Wednesday, October 26, 2011

Ron Paul's Sensible Reminders of Central Bank Limits

Ron Paul, Texas Republican Representative and presidential candidate, wrote a well-reasoned editorial in Thursday's edition of the Wall Street Journal entitled Blame the Fed for the Financial Crisis.

Without getting into mind-numbing detail, let me focus on one key passage of his piece,

"The Federal Reserve has caused every single boom and bust that has occurred in this country since the bank's creation in 1913. It pumps new money into the financial system to lower interest rates and spur the economy. Adding new money increases the supply of money, making the price of money over time—the interest rate—lower than the market would make it. These lower interest rates affect the allocation of resources, causing capital to be malinvested throughout the economy. So certain projects and ventures that appear profitable when funded at artificially low interest rates are not in fact the best use of those resources.



The great contribution of the Austrian school of economics to economic theory was in its description of this business cycle: the process of booms and busts, and their origins in monetary intervention by the government in cooperation with the banking system. Yet policy makers at the Federal Reserve still fail to understand the causes of our most recent financial crisis. So they find themselves unable to come up with an adequate solution.



In many respects the governors of the Federal Reserve System and the members of the Federal Open Market Committee are like all other high-ranking powerful officials. Because they make decisions that profoundly affect the workings of the economy and because they have hundreds of bright economists working for them doing research and collecting data, they buy into the pretense of knowledge—the illusion that because they have all these resources at their fingertips they therefore have the ability to guide the economy as they see fit.



Nothing could be further from the truth. No attitude could be more destructive. ...the notion that the marketplace, where people freely decide what they need and want to pay for, is the only effective way to allocate resources—may be obvious to many ordinary Americans. But it has not influenced government leaders today, who do not seem to see the importance of prices to the functioning of a market economy.


The manner of thinking of the Federal Reserve now is no different than that of the former Soviet Union, which employed hundreds of thousands of people to perform research and provide calculations in an attempt to mimic the price system of the West's (relatively) free markets. Despite the obvious lesson to be drawn from the Soviet collapse, the U.S. still has not fully absorbed it.

The Fed has painted itself so far into a corner now that even if it wanted to raise interest rates, as a practical matter it might not be able to do so. But it will do something, we know, because the pressure to "just do something" often outweighs all other considerations.



If the Fed would stop intervening and distorting the market, and would allow the functioning of a truly free market that deals with profit and loss, our economy could recover. The continued existence of an organization that can create trillions of dollars out of thin air to purchase financial assets and prop up a fundamentally insolvent banking system is a black mark on an economy that professes to be free."

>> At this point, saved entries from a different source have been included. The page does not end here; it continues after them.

Pt<sub>5</sub>CrAs in P4/mmm, tetragonal
functional: PBE
maximum local moment m<sub>max</sub>: 2.99 μ_B
magnetization: 0.34 T
magnitude of the spin polarisation P at the Fermi energy: 78 %
ferromagnetic stabilization energy relative to the lowest competing magnetic order: 31 meV per magnetic atom

CoKO<sub>2</sub> in I-42d, tetragonal
functional: r²SCAN
maximum local moment m<sub>max</sub>: 2.54 μ_B
magnetization: 0.00 T
ferromagnetic stabilization energy relative to the lowest competing magnetic order: -311 meV per magnetic atom

Zn<sub>2</sub>Mn<sub>2</sub>CsAs<sub>3</sub> in P4mm, tetragonal
functional: r²SCAN+rVV10
maximum local moment m<sub>max</sub>: 3.94 μ_B
magnetization: 0.00 T
ferromagnetic stabilization energy relative to the lowest competing magnetic order: -416 meV per magnetic atom

TlCuF3 in Pm-3m
functional: r²SCAN
maximum local moment m<sub>max</sub>: 0.77 μ_B
magnetization: 0.17 T
magnitude of the spin polarisation P at the Fermi energy: 100 %
ferromagnetic stabilization energy relative to the lowest competing magnetic order: 19 meV per magnetic atom

FeTlF<sub>6</sub> in R-3, rhombohedral
functional: r²SCAN
maximum local moment m<sub>max</sub>: 4.02 μ_B
magnetization: 0.00 T
ferromagnetic stabilization energy relative to the lowest competing magnetic order: -13.4 meV per magnetic atom

Pt<sub>2</sub>GdB in P6<sub>2</sub>22, hexagonal
functional: r²SCAN
maximum local moment m<sub>max</sub>: 7.06 μ_B
magnetization: 1.26 T
magnitude of the spin polarisation P at the Fermi energy: 22 %
ferromagnetic stabilization energy relative to the lowest competing magnetic order: 11 meV per magnetic atom

Mn<sub>2</sub>GeIrO<sub>6</sub> in R3, rhombohedral
functional: r²SCAN+U
maximum local moment m<sub>max</sub>: 4.06 μ_B
magnetization: 0.97 T
magnitude of the spin polarisation P at the Fermi energy: 100 %
ferromagnetic stabilization energy relative to the lowest competing magnetic order: 28 meV per magnetic atom

Hg<sub>4</sub>Sc<sub>3</sub>Si in Immm, orthorhombic
functional: r²SCAN
maximum local moment m<sub>max</sub>: 0.20 μ_B
magnetization: 0.00 T
magnitude of the spin polarisation P at the Fermi energy: 0.0 %
ferromagnetic stabilization energy relative to the lowest competing magnetic order: -4 meV per magnetic atom

Ti4Mn6NiSi in P-3m1
functional: r²SCAN
maximum local moment m<sub>max</sub>: 3.04 μ_B
magnetization: 0.89 T
magnitude of the spin polarisation P at the Fermi energy: 4 %
ferromagnetic stabilization energy relative to the lowest competing magnetic order: -104 meV per magnetic atom

CrTl<sub>2</sub>Cl<sub>4</sub> in I4/mmm, tetragonal
functional: r²SCAN
maximum local moment m<sub>max</sub>: 3.48 μ_B
magnetization: 0.24 T
ferromagnetic stabilization energy relative to the lowest competing magnetic order: 0.0 meV per magnetic atom

Rb2Mn3S4 in Ibam
functional: PBE
maximum local moment m<sub>max</sub>: 4.15 μ_B
magnetization: 0.73 T

CuCo<sub>2</sub> in R-3m, rhombohedral
functional: r²SCAN
remark: the magnetic order is undecided
maximum local moment m<sub>max</sub>: 1.93 μ_B
magnetization: 1.26 T
magnitude of the spin polarisation P at the Fermi energy: 36 %
ferromagnetic stabilization energy relative to the lowest competing magnetic order: 0.0 meV per magnetic atom

MnLiGe<sub>2</sub>O<sub>6</sub> in C2/c, monoclinic
functional: r²SCAN
remark: the magnetic order is undecided
maximum local moment m<sub>max</sub>: 3.26 μ_B
magnetization: 0.44 T
ferromagnetic stabilization energy relative to the lowest competing magnetic order: 0.0 meV per magnetic atom

Li14N5 in R-3m
functional: r²SCAN
remark: the magnetic order is undecided
maximum local moment m<sub>max</sub>: 0.49 μ_B
magnetization: 0.06 T
magnitude of the spin polarisation P at the Fermi energy: 45 %
ferromagnetic stabilization energy relative to the lowest competing magnetic order: 0.0 meV per magnetic atom

Gd<sub>2</sub>RbF<sub>7</sub> in Cmcm, orthorhombic
functional: PBE
maximum local moment m<sub>max</sub>: 6.82 μ_B
magnetization: 0.00 T
ferromagnetic stabilization energy relative to the lowest competing magnetic order: 0.0 meV per magnetic atom

Co<sub>3</sub>Fe<sub>2</sub>VH<sub>3</sub> in P31m, trigonal
functional: r²SCAN
maximum local moment m<sub>max</sub>: 2.44 μ_B
magnetization: 1.17 T
magnitude of the spin polarisation P at the Fermi energy: 31 %

GaCr<sub>4</sub>VGe<sub>2</sub> in I4/mcm, tetragonal
functional: r²SCAN
maximum local moment m<sub>max</sub>: 3.02 μ_B
magnetization: 0.00 T
magnitude of the spin polarisation P at the Fermi energy: 0.0 %
ferromagnetic stabilization energy relative to the lowest competing magnetic order: -265.5 meV per magnetic atom

NiKAsO<sub>4</sub> in R-3, rhombohedral
functional: r²SCAN+U
maximum local moment m<sub>max</sub>: 1.71 μ_B
magnetization: 0.00 T
ferromagnetic stabilization energy relative to the lowest competing magnetic order: -5 meV per magnetic atom
experimental value: ordered moment = 1.8 μB (for Ni, neutron powder diffraction)

Rb5K2Pb8 in R-3m
functional: r²SCAN
maximum local moment m<sub>max</sub>: 0.06 μ_B
magnetization: 0.02 T
magnitude of the spin polarisation P at the Fermi energy: 31 %
ferromagnetic stabilization energy relative to the lowest competing magnetic order: 5 meV per magnetic atom

Co2SiO4 in Fd-3m
functional: r²SCAN+U+rVV10
remark: the magnetic order is undecided
maximum local moment m<sub>max</sub>: 2.62 μ_B
magnetization: 1.04 T
ferromagnetic stabilization energy relative to the lowest competing magnetic order: 0.0 meV per magnetic atom
experimental value: Co2SiO4 (Pnma): ordered moment = 3.87 μB (single crystal, for Co, Co1 site (4a), neutron diffraction)

ZnGdAsO in P4/nmm, tetragonal
functional: r²SCAN
maximum local moment m<sub>max</sub>: 6.85 μ_B
magnetization: 0.00 T
ferromagnetic stabilization energy relative to the lowest competing magnetic order: -5 meV per magnetic atom

TiCl3 in C2
functional: r²SCAN+U+rVV10
maximum local moment m<sub>max</sub>: 0.80 μ_B
magnetization: 0.00 T
ferromagnetic stabilization energy relative to the lowest competing magnetic order: -273.4 meV per magnetic atom

KCuMnS2 in I-4m2
functional: r²SCAN
maximum local moment m<sub>max</sub>: 3.95 μ_B
magnetization: 0.00 T
ferromagnetic stabilization energy relative to the lowest competing magnetic order: -163.2 meV per magnetic atom

MnPbTeO<sub>6</sub> in P312, trigonal
functional: PBE
maximum local moment m<sub>max</sub>: 2.38 μ_B
magnetization: 0.00 T
ferromagnetic stabilization energy relative to the lowest competing magnetic order: -12 meV per magnetic atom

NiFe<sub>2</sub>Ta<sub>6</sub> in I4/mcm, tetragonal
functional: r²SCAN
maximum local moment m<sub>max</sub>: 1.11 μ_B
magnetization: 0.00 T
magnitude of the spin polarisation P at the Fermi energy: 0.0 %
ferromagnetic stabilization energy relative to the lowest competing magnetic order: -26 meV per magnetic atom

Mn<sub>2</sub>Cd<sub>3</sub>O<sub>5</sub> in C2/m, monoclinic
functional: r²SCAN+U
maximum local moment m<sub>max</sub>: 4.29 μ_B
magnetization: 0.00 T
ferromagnetic stabilization energy relative to the lowest competing magnetic order: -16.7 meV per magnetic atom

Fe<sub>3</sub>Mg<sub>2</sub>Ge in R-3m, rhombohedral
functional: PBE
maximum local moment m<sub>max</sub>: 2.02 μ_B
magnetization: 0.00 T
magnitude of the spin polarisation P at the Fermi energy: 0.0 %
ferromagnetic stabilization energy relative to the lowest competing magnetic order: -6 meV per magnetic atom

Li5Fe3O8 in R-3m
functional: r²SCAN+U
maximum local moment m<sub>max</sub>: 3.95 μ_B
magnetization: 0.25 T
magnitude of the spin polarisation P at the Fermi energy: 0.0 %
ferromagnetic stabilization energy relative to the lowest competing magnetic order: -10 meV per magnetic atom

Cr<sub>2</sub>Li<sub>3</sub>O<sub>5</sub> in C2, monoclinic
functional: r²SCAN
maximum local moment m<sub>max</sub>: 2.17 μ_B
magnetization: 0.00 T
ferromagnetic stabilization energy relative to the lowest competing magnetic order: -1 meV per magnetic atom

MnK<sub>2</sub>O<sub>4</sub> in Fd-3m, cubic
functional: r²SCAN+U
maximum local moment m<sub>max</sub>: 0.89 μ_B
magnetization: 0.10 T
ferromagnetic stabilization energy relative to the lowest competing magnetic order: 7.3 meV per magnetic atom

BaNd2Fe2O7 in P42/mnm
functional: r²SCAN+U
remark: 4f moments left out
maximum local moment m<sub>max</sub>: 3.89 μ_B
magnetization: 0.00 T
ferromagnetic stabilization energy relative to the lowest competing magnetic order: -259 meV per magnetic atom

CrCsICl<sub>2</sub> in P4<sub>2</sub>/mcm, tetragonal
functional: r²SCAN+U
maximum local moment m<sub>max</sub>: 3.59 μ_B
magnetization: 0.00 T
ferromagnetic stabilization energy relative to the lowest competing magnetic order: -11 meV per magnetic atom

It's an instructive and, I believe, correct analysis of what the Fed has done to the US economy for nearly a century since it was created by Congress. In response to populist pressure for a dispersed federal authority, unlike the old First and Second Banks of the US, the regional organization of the Fed was designed to represent the interests more than simply the US financial sector.

Rather than trying to exercise more control over the monster which Congress created, it could, instead, follow the advice of the late Milton Friedman and replace the institution's monetary policy authority with a  rule-based approach to monetary base management. John Taylor has suggested a rule which assumes the existence of the Fed, but provides an interest rate-setting formula.

But what Congressman Paul so correctly emphasizes is that the Fed, having a staff and budget, has come to believe it can manipulate the money supply to some good effect, rather than simply adjust its growth to relevant factors involving population and GDP.

As with other governmental institutions, once chartered and funded, the Fed is unlikely to ever unilaterally relinquish its powers and/or admit it is mistaken in its ability to beneficially attempt to fine-tune monetary policy.